Here are, in no particular order, a succession of Feelings this movie awoke in me:
1. I am fairly certain that I loved the fact that part of the reason all three of the little dudes (who are 27 but everyone treats as if they were 19, but the best possible 19-year-olds imaginable, who don't own vases but who do go out of their way to make dinner and also do the dishes afterwards, and not in that sort of Look At Me I Did The Dishes way that I do the dishes, but happily and efficiently, and wiping the kitchen counters down afterwards) fall in love with Reese Witherspoon is because of her Lovely Mom Energy. The main dude, Harry, mostly falls in love with her because she did his laundry once, which is, YOU KNOW, NOT "GREAT," but I actually loved it??? Because she never did his laundry again, I don't think, but he just really RESPECTED and APPRECIATED the fact that she had done laundry, and he clearly found it kind of beautiful and moving and arousing, and I've never seen a movie where a forty-year-old woman does laundry and a man responds to her in that way.

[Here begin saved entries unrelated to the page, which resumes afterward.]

Simulation summary

Formula; Space group; Case; Theory; Remark; Result
C10H18O4Sn2; P-1; (100) surface, ending in H (out of H3C2O2) over H2C (out of H3C), H, C, Sn, 2 H, H (out of H3C), H4O, C, H3C, H2C2O2 (out of H3C2O2) and C, from the bulk band edges; HSE06; -; ionization potential 5.9 eV
trigonal silica; P3₂21, trigonal; Ga diffusing interstitially, α-quartz, singly positive; r2SCAN; -; "migration barrier (along [0 0 1]) 0.11 eV; upper bound on the migration barrier (in all three dimensions) 1.06 eV"
orthorhombic YBO₂Se; Cmc2₁, orthorhombic; Cr substituting for Y; r²SCAN with HSE06 band edges; further charges may be stable; "transition level above valence band (0/-1) 1.72 eV; transition level below conduction band (0/-1) 1.56 eV; transition level above valence band (-1/-2) 3.21 eV; transition level below conduction band (-1/-2) 0.07 eV"
cubic yttrium sesquicarbide; I-43d, cubic; neutral Y vacancy, Y-rich; r2SCAN; -; defect formation energy 2.9 eV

1a. The boys just all get really excited about Mom Shit, you know? I don't know if this happened to you a lot, but a not-insignificant portion of my Midwestern childhood was spent at friends' houses whose moms would do things like put away their laundry for them, or go out of their way to make new and appealing dinners, or who would buy flowers at the Jewel-Osco, and were generally met with contempt for their efforts. And these little dudes, they just didn't know, and once they knew they were so excited. When they finally get their own place, they buy flowers, because Reese Witherspoon kept flowers in her house, and "we thought the flowers looked good, so we got flowers too."
2. This movie gets two demerits for the criminal underutilization of Candice Bergen and Lake Bell.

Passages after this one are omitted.